By Jane Lanhee Lee
(Reuters) – Silicon Valley’s Wave Computing said on Tuesday it is launching designs for two new microprocessors this year using RISC-V architecture as it sunsets its once-popular MIPS architecture.
The move adds to growing momentum for RISC-V, an open-standard instruction set architecture (ISA) and emerging rival to proprietary architecture from Britain’s Arm, the semiconductor technology firm owned by SoftBank Group Corp.
RISC-V’s nascent but growing popularity owes much to its free and open-standard nature. It is also in focus due to its potential to help China build up its own semiconductor industry as Chinese companies developing technology based on the architecture could be shielded from U.S. export controls.
Wave’s MIPS architecture, developed in the lab of Stanford University professor John Hennessy, the current chairman of Alphabet Inc, is now over 35 years old.

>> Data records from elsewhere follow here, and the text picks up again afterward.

Q: What does transition-state theory on optB88-vdW//r²SCAN+rVV10 (no better than guessing on published processes) give for the initial uptake of tricarbonyl(trimethylenemethane)ruthenium after the inhibitor pyridine (100 Pa; a layer with a one-molecule gap in each cell wherever it stays) on bare C54-TiSi2(001) versus amorphous SiO2 with 4.1 OH per nm² (precursor at 10 Pa) (remark: r2SCAN+rVV10 missed its lab check on sticking probabilities; first steps on ideal surfaces, not a film's selectivity; one patch of a glass that a learned potential made; the reference surface relaxed to a lower form; the slab has a lower form; this approach missed its lab check on selectivity; uptake on TiSi2(001) is rough)?
A: The decades of uptake selectivity, TiSi2(001) over SiO2, at 150 °C is -14.8.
{"compound": "alpha-silicon nitride", "space_group": "P31c", "system": "Cr interstitial defect (Cr_i)", "method": "r2SCAN with HSE06 band edges", "remark": "a lower state may be missing; less sure for a partly filled d or f shell; a charge may not be stable; the host's gap may be too narrow", "(-/2-) thermodynamic transition level above the valence band edge [eV]": 5.50, "(-/2-) thermodynamic transition level below the conduction band edge [eV]": 0.64, "(2-/3-) thermodynamic transition level above the valence band edge [eV]": 5.59, "(2-/3-) thermodynamic transition level below the conduction band edge [eV]": 0.54}
{"compound": "initially bare CoSi2(111), ending in a Si-Co-Si trilayer, after adsorbing 16.4 F per nm²", "system": "removal of one surface atom as CoF3(g), in-plane supercell area: 1.10 nm2", "method": "r2SCAN+rVV10", "remark": "not checked against measurements; a rebuilt layer, which a real surface needn't reach; an upper bound; r2SCAN+rVV10's magnetism here may be an artefact", "energy cost of removal at the easiest site found, with any ligands abstracted from the surface [eV]": 6.66}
{"formula": "As4 Ga4 Hg1 S1", "sg": "No. 160", "xc": "r2SCAN meta-GGA", "remark": "without LO-TO splitting", "maximum zone-center phonon frequency (no LO-TO splitting) [cm^-1]": 356}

It has fallen behind Arm’s architecture, which rules in the mobile chip world, and x86 – initially developed by Intel Corp – which dominated laptop and data center chips. After being owned by a string of companies, MIPS was bought by Wave which ended up in bankruptcy in 2020 and emerged from it early last year.
“In order for the company to continue to exist, it needed to find another way to be able to fight this ecosystem battle that it lost,” Desi Banatao, who took over as CEO of Wave after its bankruptcy, told Reuters in an interview.
He added that the company has already inked a contract to supply one of the new processor designs to an automotive tech firm.
Sanjai Kohli, Wave’s former CEO, said the MIPS and RISC-V instruction sets are close enough that the company was able to easily modify many of the MIPS processors it owns.
Intel has backed RISC-V, investing in the ecosystem as part of the launch of a $1 billion fund to support companies with disruptive technologies as it builds up its foundry business.
RISC-V also gained more attention after Nvidia Corp’s bid to buy Arm heightened concern about the potential for the chipmaker to control Arm’s architecture. The bid has since failed after being rejected by regulators.